Everyone would hope that the repayment would come soon (although a quick repayment is looking less and less likely). But, James Shanley (Masuda, Funai's Of Counsel attorney specializing in tax law) believes that the end of the TARP limits may not be the end of restrictions on compensation. James notes that the TARP restrictions not only deal with the amount and type of compensation, but also set forth guidelines and procedures on establishing compensation levels and recovering compensation.
For example, a TARP recipient is required to recover compensation to a top executive if the payment was based on statements of earnings, revenues, gains, or other criteria later found to be materially inaccurate. This "claw back" is likely a response to public outrage against payments made to individuals who placed risky bets that produced short-term profits but now have been shown to threaten the survival of their employer.
A TARP recipient is also prohibited from establishing any compensation plan that encourages manipulation of reported earnings of the TARP recipient to enhance compensation of its employees. The economic downturn has revealed instances of such manipulation that rewarded employees for risky and questionable decisions.
A TARP recipient must adopt company-wide policies regarding excessive or luxury expenditures, such as entertainment, office renovations, and other unreasonable expenditures. Publicly traded TARP recipients must comply with disclosure rules of the Securities and Exchange Commission and permit a nonbinding shareholder vote to approve executive compensation.
A TARP recipient must also establish a Board Compensation Committee of independent directors to evaluate employee compensation. (If the TARP recipient is private and has received less than $25,000,000 of TARP funds, the Board of Directors can perform this responsibility.) Another problem that the downturn has revealed is the pattern of excessive payments to executives and employees authorized by their friends and associates on the Board.

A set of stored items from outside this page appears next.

When hexagonal FeNi$_{2}$ [P-62m, no. 189] is calculated with PBEsol, the ΔE$_{f}$ is 0.0 eV per atom.

When ZrTi2MoGe8 [C222] is calculated with r2SCAN, the ΔE$_{f}$ is -0.3 eV per atom.

When monoclinic Fe$_{3}$CoPd$_{4}$Mn$_{4}$Ni$_{4}$ [P2/m, no. 10] is calculated with PBEsol (remark: doubtful), the ΔE$_{f}$ is 0.1 eV per atom.

When LaRuGe3 [I4mm] is calculated with MACE-MPA-0 (machine-learned potential), the ΔE$_{f}$ is -0.6 eV per atom.

We ran r2SCAN+SOC on orthorhombic ZrRh$_{8}$Sb$_{2}$ [Immm, no. 71] (remark: doubtful: it includes the strain energy of another functional's geometry) and found that its ΔE$_{f}$ is -0.4 eV per atom.

When monoclinic InGaP$_{2}$ [Cm, no. 8] is calculated with r2SCAN, the ΔE$_{f}$ is -0.4 eV per atom.

When Y3ScPd8Cu4 [Immm] is calculated with PBEsol, the ΔE$_{f}$ is -0.6 eV per atom.

When rhombohedral Zr$_{8}$C$_{5}$N$_{3}$ [R-3m, no. 166] is calculated with r2SCAN, the ΔE$_{f}$ is -1.4 eV per atom.

When tetragonal Nb$_{2}$Ir$_{2}$GaSb [I-42d, no. 122] is calculated with r2SCAN+rVV10, the ΔE$_{f}$ is -0.7 eV per atom.

We ran SCAN+rVV10 on orthorhombic La$_{2}$SnO$_{5}$ [Pbam, no. 55] and found that its ΔE$_{f}$ is -3.1 eV per atom.

When tetragonal AgCdHgAlTe$_{4}$ [I-4, no. 82] is calculated with PBEsol, the ΔE$_{f}$ is -0.3 eV per atom.

When rhombohedral NbW$_{2}$B$_{6}$ [R-3m, no. 166] is calculated with r2SCAN, the ΔE$_{f}$ is -0.3 eV per atom.

When trigonal caesium selenite (Cs$_{2}$SeO$_{3}$) [P-3m1, no. 164] is calculated with SevenNet-l3i5 (machine-learned potential), the ΔE$_{f}$ is -1.5 eV per atom.

When tetragonal Sr$_{3}$BiS$_{4}$ [I4/mmm, no. 139] is calculated with r2SCAN, the ΔE$_{f}$ is -1.9 eV per atom.

We ran HSE06 on orthorhombic La$_{8}$N$_{2}$P$_{4}$BiSb [Amm2, no. 38] (remark: doubtful: it includes the strain energy of another functional's geometry) and found that its ΔE$_{f}$ is -1.6 eV per atom.

When orthorhombic BaAl$_{4}$O$_{7}$ [Pmn2$_{1}$, no. 31] is calculated with WC (remark: doubtful: it includes the strain energy of another functional's geometry), the ΔE$_{f}$ is -3.0 eV per atom.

First-principles data

r2SCAN run on Co-Rh compound Co₄Rh [I4/m, tetragonal] finished: total magnetic moment per atom = 1.7 μB per atom
PBEsol run on Co2 Cu1 Fe2 Ga2 Ni1 [P-4m2, tetragonal] finished: total magnetic moment per atom = 0.9 μB per atom
rMS-RPBEl run on manganese vanadium silicide (Mn₂VSi) [F-43m, cubic] finished: total magnetic moment per atom = 1.2 μB per atom
HSE12s run on Mn2 S1 Se2, sheet, two layers, parallel, Se over Se finished: total magnetic moment per atom = 1.6 μB per atom
HSE06 run on Co1 Fe4 Mn1 Ni2 Pt4 [P4mm, tetragonal], 2 + 2 superlattice finished: total magnetic moment per atom = 1.8 μB per atom
HSE12s run on As1 S1 U1 [P4/nmm, tetragonal] finished: total magnetic moment per atom = 0.9 μB per atom [expt.: saturation moment per atom = 0.39 μB (4.2 K, spontaneous moment from easy-axis magnetisation)]
PBEsol run on Ag1 Cd1 Fe1 Ni1 Zn4 [Pmm2, orthorhombic], 2 + 2 superlattice (remark: doubtful) finished: total magnetic moment per atom = 0.3 μB per atom
MVS run on CoSi [Pmmn] finished: total magnetic moment per atom = 0.3 μB per atom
First-principles data

| Compound | Space group | System | Functional | Result | measured |
|---|---|---|---|---|---|
| CoCdO2 | R-3m, no. 166 | on the lattice of CoNiO2 | LAK | computed E_g 0.00 eV | - |
| Si5CGe4 | R3m, no. 160 | +1% uniaxial strain along [0001] | MACE-MPA-0 (machine-learned potential) | energy relative to the unstrained structure 0.765 meV atom⁻¹; σ (uniaxial, tension positive) 1.245 GPa | - |
| HfS2 | P63/mmc, no. 194 | - | PBE+D3(BJ) | cell volume per atom 21.5 Å3/atom | - |
| CsCl-type RbI | Pm-3m, no. 221 | -1% biaxial strain in the (001) plane | GGA-PBEsol | density ρ 4.348 g cm⁻³; average nearest-neighbor distance 3.749 angstrom; minimum first-shell distance around Rb 3.749 angstrom; distance from Rb to its farthest first-shell neighbor 3.749 angstrom; perpendicular strain ε_⊥ along the (001) normal 0.394 % | unstrained RbI (cubic, Fm-3m): density = 3.551 g/cm³ (single crystal, 300 K) |
| MnTa | Cmmm, no. 65 | - | LDA | near-Fermi-level density of states (DOS, window half-width ≈ 0.2 eV) 1.111 states/eV per atom; average Fermi velocity 3.595 10⁵ m/s; largest atomic spin magnetic moment 0.000 Bohr magnetons | - |
| Hf5ZrN6 | P2/m, no. 10 | - | r²SCAN | near-Fermi-level density of states (DOS, window half-width ≈ 0.4 eV) 0.290 states/eV per atom | - |
| dyscrasite (Ag3Sb) | Pmm2, no. 25 | - | PET-OMat-S (machine-learned potential) | compression modulus 68 GPa | - |
| ordered Al0.25Ga0.75Sb | P-43m, no. 215 | +2.4% uniaxial strain along [111] | PET-MAD-S 1.6+D3(BJ) (machine-learned potential) | cell volume per atom 29.0 Å3/atom | - |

anti-aligned HfS₂ bilayer with a lateral offset midway between those of AbC AcB and AbC BaC stacking, sites lettered from the bottom, anions in capitals, doped by two symmetric gates, carriers at 300 K, atoms held fixed by DFT (LDA) (remark: not checked against measurements) -> electronic free energy relative to AbC AcB stacking with 3×10¹³ electrons per cm² 10.44 meV per unit cell
anti-aligned PtSe₂ bilayer with a lateral offset midway between those of AbC AcB and AbC BaC stacking, sites lettered from the bottom, anions in capitals, doped by two symmetric gates, carriers at 300 K, atoms held fixed by r2SCAN+rVV10 (remark: not checked against measurements) -> electronic free energy relative to AbC AcB stacking with 3×10¹³ electrons per cm² 24.43 meV per unit cell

James Shanley believes that even after the TARP funds are repaid and this recession is history (which can't be too soon), the guidelines and procedures for establishing compensation laid out by the 2009 Economic Stimulus Act may remain with us. The true test on the effectiveness and sustainability of the TARP compensation rules will be with the return of prosperity (which also can't be too soon). It will be interesting to see if James is correct and these restrictions and procedures survive.